Mercury is too small to generate the heat needed to melt a standard interior of nickel and iron; scientists have proposed its interior could be enriched with sulfur or oxygen, which would lower the melting point of the metal.

On the other hand, Mercury is too hot to have a "frozen" magnetic field, as if it were a huge, solid bar magnet. It's sufficiently warm that the individual magnetic particles aren't constrained to align their magnetic forces with one another.

"Mercury is going to have a different kind of magnetosphere than Earth's," Elphic said. Mercury's magnetic field at the surface is 100 times weaker than Earth's field. At the same time, the solar wind pushes against Mercury's magnetosphere with about 10 times greater force than it does against Earth's magnetosphere.

"The solar wind pushes the sunward side of Mercury's magnetosphere very close to the planet's surface -- the wind could even hit the surface on occasion," Elphic said.

In addition to demonstrating the existence of a magnetic field on Mercury, the Mariner 10 mission also took measurements that hinted at the existence of "substorms" within Mercury's magnetosphere. Substorms in Earth's magnetosphere occur when some of the sun's magnetic field lines link with Earth's field lines, transferring energy from the solar wind into the magnetosphere and "creating a rapid reconfiguration of the magnetic field and the plasma trapped in the magnetosphere," Elphic said.

Standard theories of substorms require the existence of an ionosphere -- an electrically conducting atmospheric layer -- to immobilize the base of the magnetic field lines and allow the substorm to develop. Mercury, with no atmosphere, cannot apparently possess an ionosphere.
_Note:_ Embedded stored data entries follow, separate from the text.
Relaxed structures: PtSSe on MoTeS

In the stack, the two sheets are strained by up to about 3% to share a cell.

The stack (Mo13Pt12S25Se12Te13), relaxed in r2SCAN+rVV10:
75
Lattice="12.2937 0 0 -6.1468 10.6466 0 0 0 23.3378" pbc="T T F"
Te 7.093 0.273 7.022
Te 3.783 1.092 7.021
Te 0.473 1.911 7.02
Te 9.456 2.73 7.022
Te 6.147 3.549 7.022
Te 2.837 4.367 7.022
Te -0.473 5.187 7.022
Te 8.511 6.006 7.021
Te 5.201 6.824 7.021
Te 1.891 7.643 7.022
Te -1.418 8.463 7.021
Te -4.728 9.281 7.019
Te 4.255 10.101 7.02
Mo 12.292 0 8.886
Mo 8.982 0.818 8.889
Mo 5.675 1.638 8.891
Mo 2.363 2.458 8.888
Mo -0.948 3.277 8.888
Mo 8.038 4.095 8.89
Mo 4.729 4.911 8.89
Mo 1.418 5.732 8.889
Mo -1.89 6.553 8.889
Mo 7.094 7.37 8.886
Mo 3.783 8.187 8.887
Mo 0.474 9.009 8.889
Mo -2.836 9.83 8.887
S 7.091 0.271 10.344
S 3.779 1.097 10.338
S 0.466 1.911 10.334
S 9.455 2.727 10.342
S 6.149 3.549 10.347
S 2.835 4.368 10.344
S -0.474 5.188 10.345
S 8.517 6.008 10.339
S 5.207 6.821 10.334
S 1.892 7.64 10.343
S -1.416 8.467 10.34
S -4.728 9.285 10.326
S 4.254 10.094 10.333
Se 4.412 0.167 13.727
Se 10.555 0.177 13.732
Se 1.342 1.945 13.73
Se 7.482 1.946 13.723
Se -1.737 3.719 13.724
Se 4.409 3.718 13.723
Se 1.335 5.494 13.722
Se 7.477 5.49 13.727
Se -1.74 7.263 13.726
Se 4.403 7.271 13.73
Se -4.813 9.039 13.737
Se 1.333 9.045 13.724
Pt 0.31 0.171 15.119
Pt 6.458 0.17 15.116
Pt 3.385 1.944 15.117
Pt 9.53 1.947 15.117
Pt 0.31 3.721 15.115
Pt 6.456 3.719 15.116
Pt -2.763 5.493 15.115
Pt 3.383 5.493 15.115
Pt 0.31 7.268 15.114
Pt 6.455 7.267 15.119
Pt -2.762 9.041 15.118
Pt 3.382 9.043 15.117
S 2.359 0.17 16.369
S 8.505 0.172 16.37
S -0.715 1.946 16.369
S 5.434 1.944 16.37
S 2.36 3.718 16.368
S 8.505 3.719 16.369
S -0.716 5.494 16.367
S 5.43 5.492 16.369
S -3.788 7.267 16.369
S 2.359 7.268 16.367
S -0.713 9.043 16.368
S 5.432 9.043 16.369
Relaxed structures: Fm-3m ZrN(100) on Im-3m Cr(100)

4 cells of ZrN(100) on 5 of Cr(100), with [01-1] along [012]; the film is strained by +1.9% and +1.9% in the plane and −0.4% along its normal. The learned potential PET-MAD placed the film on the substrate, for up to three pairs of terminations. DFT then relaxed up to 6 Å on each side of the interface, with the rest of the substrate held and the rest of the film rigid, and the same atoms of each slab alone.

The interface (40 Cr, 24 N and 24 Zr atoms), relaxed in r2SCAN+rVV10:
88
Lattice="2.9508 5.9016 0 -5.9016 2.9508 0 0 0 38.4" pbc="T T F"
Cr -1.475 1.475 7.224
Cr -4.426 4.426 7.224
Cr -1.475 4.426 7.224
Cr 1.475 4.426 7.224
Cr -1.475 7.377 7.224
Cr 0 0 8.699
Cr -2.951 2.951 8.699
Cr 0 2.951 8.699
Cr -2.951 5.902 8.699
Cr 0 5.902 8.699
Cr -1.475 1.475 10.174
Cr -4.426 4.426 10.174
Cr -1.475 4.426 10.174
Cr 1.475 4.426 10.174
Cr -1.475 7.377 10.174
Cr 0 0 11.65
Cr -2.951 2.951 11.65
Cr 0 2.951 11.65
Cr -2.951 5.902 11.65
Cr 0 5.902 11.65
Cr -1.479 1.477 13.133
Cr -4.422 4.425 13.133
Cr -1.476 4.423 13.133
Cr 1.476 4.426 13.12
Cr -1.474 7.381 13.133
Cr -0.001 0.011 14.592
Cr 0.002 2.941 14.591
Cr -2.951 2.951 14.632
Cr -2.94 5.903 14.593
Cr -0.01 5.9 14.59
Cr -1.508 1.48 16.116
Cr -4.392 4.423 16.119
Cr -1.479 4.393 16.117
Cr 1.477 4.426 16.063
Cr -1.471 7.411 16.118
Cr -0.049 0.048 17.488
Cr 0.049 2.91 17.484
Cr -2.902 5.95 17.492
Cr -0.041 5.852 17.48
Cr -2.954 2.949 17.781
N -2.963 2.944 19.949
N -0.014 1.465 20.04
Zr -0.784 3.804 20.039
Zr -3.825 5.125 20.041
N -1.494 5.895 20.04
Zr 0.845 6.663 20.041
Zr -2.195 7.987 20.043
N 1.461 4.419 20.157
Zr -0.015 1.468 22.311
Zr -2.964 2.943 22.295
N -0.752 3.684 22.263
Zr 1.46 4.419 22.314
N -3.706 5.157 22.264
Zr -1.49 5.894 22.311
N 0.726 6.632 22.264
N -2.228 8.104 22.264
N -0.014 1.468 24.572
N -2.965 2.943 24.572
Zr -0.752 3.681 24.572
N 1.461 4.419 24.572
Zr -3.703 5.157 24.572
N -1.49 5.894 24.572
Zr 0.723 6.632 24.572
Zr -2.227 8.107 24.572
Zr -0.014 1.468 26.853
Zr -2.965 2.943 26.853
N -0.752 3.681 26.853
Zr 1.461 4.419 26.853
N -3.703 5.157 26.853
Zr -1.49 5.894 26.853
N 0.723 6.632 26.853
N -2.227 8.107 26.853
Zr -0.752 3.681 29.117
Zr -3.703 5.157 29.117
Zr 0.723 6.632 29.117
Zr -2.228 8.107 29.117
N -0.013 1.467 29.152
N -2.964 2.942 29.152
N 1.462 4.417 29.152
N -1.488 5.893 29.152
Zr -0.014 1.468 31.289
Zr -2.965 2.943 31.289
Zr 1.461 4.418 31.289
Zr -1.489 5.894 31.289
N -0.749 3.68 31.472
N -3.7 5.156 31.472
N 0.726 6.631 31.472
N -2.225 8.107 31.472

The strained slab of Fm-3m ZrN(100) alone (24 N and 24 Zr atoms), relaxed in r2SCAN+rVV10:
48
Lattice="2.9508 5.9016 0 -5.9016 2.9508 0 0 0 25.6" pbc="T T F"
N -0.002 1.471 7.078
N -2.953 2.947 7.079
N 1.474 4.422 7.078
N -1.477 5.897 7.078
Zr -0.74 3.684 7.238
Zr -3.691 5.16 7.238
Zr 0.735 6.635 7.238
Zr -2.216 8.111 7.238
Zr -0.002 1.472 9.417
Zr -2.953 2.947 9.417
N -0.74 3.685 9.37
Zr 1.473 4.423 9.417
N -3.691 5.16 9.369
Zr -1.477 5.898 9.417
N 0.736 6.636 9.369
N -2.215 8.111 9.369
N -0.002 1.472 11.66
N -2.953 2.947 11.66
Zr -0.74 3.685 11.66
N 1.473 4.423 11.66
Zr -3.69 5.16 11.66
N -1.478 5.898 11.66
Zr 0.736 6.636 11.66
Zr -2.215 8.111 11.66
Zr -0.002 1.472 13.941
Zr -2.953 2.947 13.941
N -0.74 3.685 13.941
Zr 1.473 4.423 13.941
N -3.69 5.16 13.941
Zr -1.478 5.898 13.941
N 0.736 6.636 13.941
N -2.215 8.111 13.941
N -0.001 1.471 16.24
N -2.951 2.946 16.24
Zr -0.74 3.685 16.206
N 1.475 4.421 16.24
Zr -3.691 5.161 16.206
N -1.476 5.897 16.24
Zr 0.735 6.636 16.206
Zr -2.216 8.111 16.206
Zr -0.002 1.472 18.377
Zr -2.953 2.947 18.377
Zr 1.474 4.423 18.377
Zr -1.477 5.898 18.377
N -0.737 3.684 18.56
N -3.688 5.16 18.56
N 0.738 6.635 18.56
N -2.213 8.111 18.56

Relaxed crystal structures

MnSi2 (C2/m), relaxed in r2SCAN:
{"group": "C2/m", "cell": {"a": 8.353, "b": 2.8, "c": 7.053, "beta": 114.95}, "sites": [["Mn", "4i", 0.1478, 0, 0.198], ["Si", "4i", 0.1544, 0, 0.5547], ["Si", "4i", 0.3918, 0, 0.0984]]}

MnSi2 (C2/m), relaxed in r2SCAN:
{"group": "C2/m", "cell": {"a": 7.748, "b": 3.012, "c": 6.204, "beta": 102.2}, "sites": [["Mn", "4i", 0.1082, 0, 0.2154], ["Si", "4i", 0.1638, 0, 0.6041], ["Si", "4i", 0.3731, 0, 0.0851]]}

Relaxed structures: Pt2Te3

In Pt2Te3, a fraction x of the Pt atoms was replaced by Pd. Every composition used one cell of 20 atoms with 8 of these sites, and the atoms and the lattice relaxed.

Pt2Te3 (C2/m), relaxed in PBEsol (VASP):
{"group": "C2/m", "cell": {"a": 6.946, "b": 4.013, "c": 16.946, "beta": 97.87}, "sites": [["Pt", "4i", 0.0515, 0, 0.1535], ["Pt", "4i", 0.1526, 0, 0.4577], ["Te", "4i", 0.038, 0.5, 0.6141], ["Te", "4i", 0.142, 0.5, 0.9265], ["Te", "4i", 0.2455, 0.5, 0.2353]]}

Pd3PtTe6 (Cm), relaxed in PBEsol (VASP):
{"group": "Cm", "cell": {"a": 6.959, "b": 4.022, "c": 16.685, "beta": 97.99}, "sites": [["Pd", "2a", 0.0512, 0, 0.1528], ["Pd", "2a", 0.3475, 0.5, 0.5426], ["Pd", "2a", 0.4482, 0.5, 0.8459], ["Pt", "2a", 0.1534, 0, 0.4592], ["Te", "2a", 0.0382, 0.5, 0.6163], ["Te", "2a", 0.1415, 0.5, 0.9269], ["Te", "2a", 0.2449, 0.5, 0.235], ["Te", "2a", 0.2543, 0, 0.7629], ["Te", "2a", 0.3577, 0, 0.0715], ["Te", "2a", 0.4631, 0, 0.3869]]}

Pd2Te3 (C2/m), relaxed in PBEsol (VASP):
{"group": "C2/m", "cell": {"a": 6.977, "b": 4.028, "c": 16.555, "beta": 97.99}, "sites": [["Pd", "4i", 0.052, 0, 0.1544], ["Pd", "4i", 0.1533, 0, 0.4593], ["Te", "4i", 0.037, 0.5, 0.6137], ["Te", "4i", 0.1412, 0.5, 0.9271], ["Te", "4i", 0.2457, 0.5, 0.2376]]}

The researchers looked into whether a thin blanket of electrical charge -- a psuedoionosphere -- could be created by particles hitting Mercury's surface, and possibly help sustain a substorm. They used a soil mixture originally created to mimic the lunar highlands -- the best material available to represent Mercury's surface -- and bombarded the soil simulant with electrons to see how many secondary electrons they could generate and thus what amount of plasma they could expect Mercury's surface to produce.

The lab experiments showed that the process could generate plenty of secondary electrons, but the amount of plasma was still many times less than what Earth's ionosphere contains.

However, co-author Joachim Birn, who presented the paper at the AGU meeting, used the laboratory data to define boundary limits on his computer simulations. His results showed that "a highly conducting ionosphere is not all that important for the occurrence of substorms," Birn said. Some features of substorms seen at Earth are absent -- such as the deflection of electric currents from the magnetosphere, through the ionosphere and toward the ground -- but other features are retained. "The energization of charged particles by electric fields induced by the magnetic reconfiguration should occur quite similarly at Mercury to how it does at Earth," Birn said.

"Ultimately, by better understanding the characteristics of Mercury's magnetosphere we hope to help the people who model planetary interiors better understand the dynamo process that generates the magnetic field to begin with," Elphic said.

Other authors on the paper are Phil Barker, Joe Borovsky, John Bonnell, Sylvestre Maurice and Herb Funsten, all of Los Alamos, and Michael Hesse of NASA's Goddard Space Flight Center.

Los Alamos National Laboratory is operated by the University of California for the U.S. Department of Energy.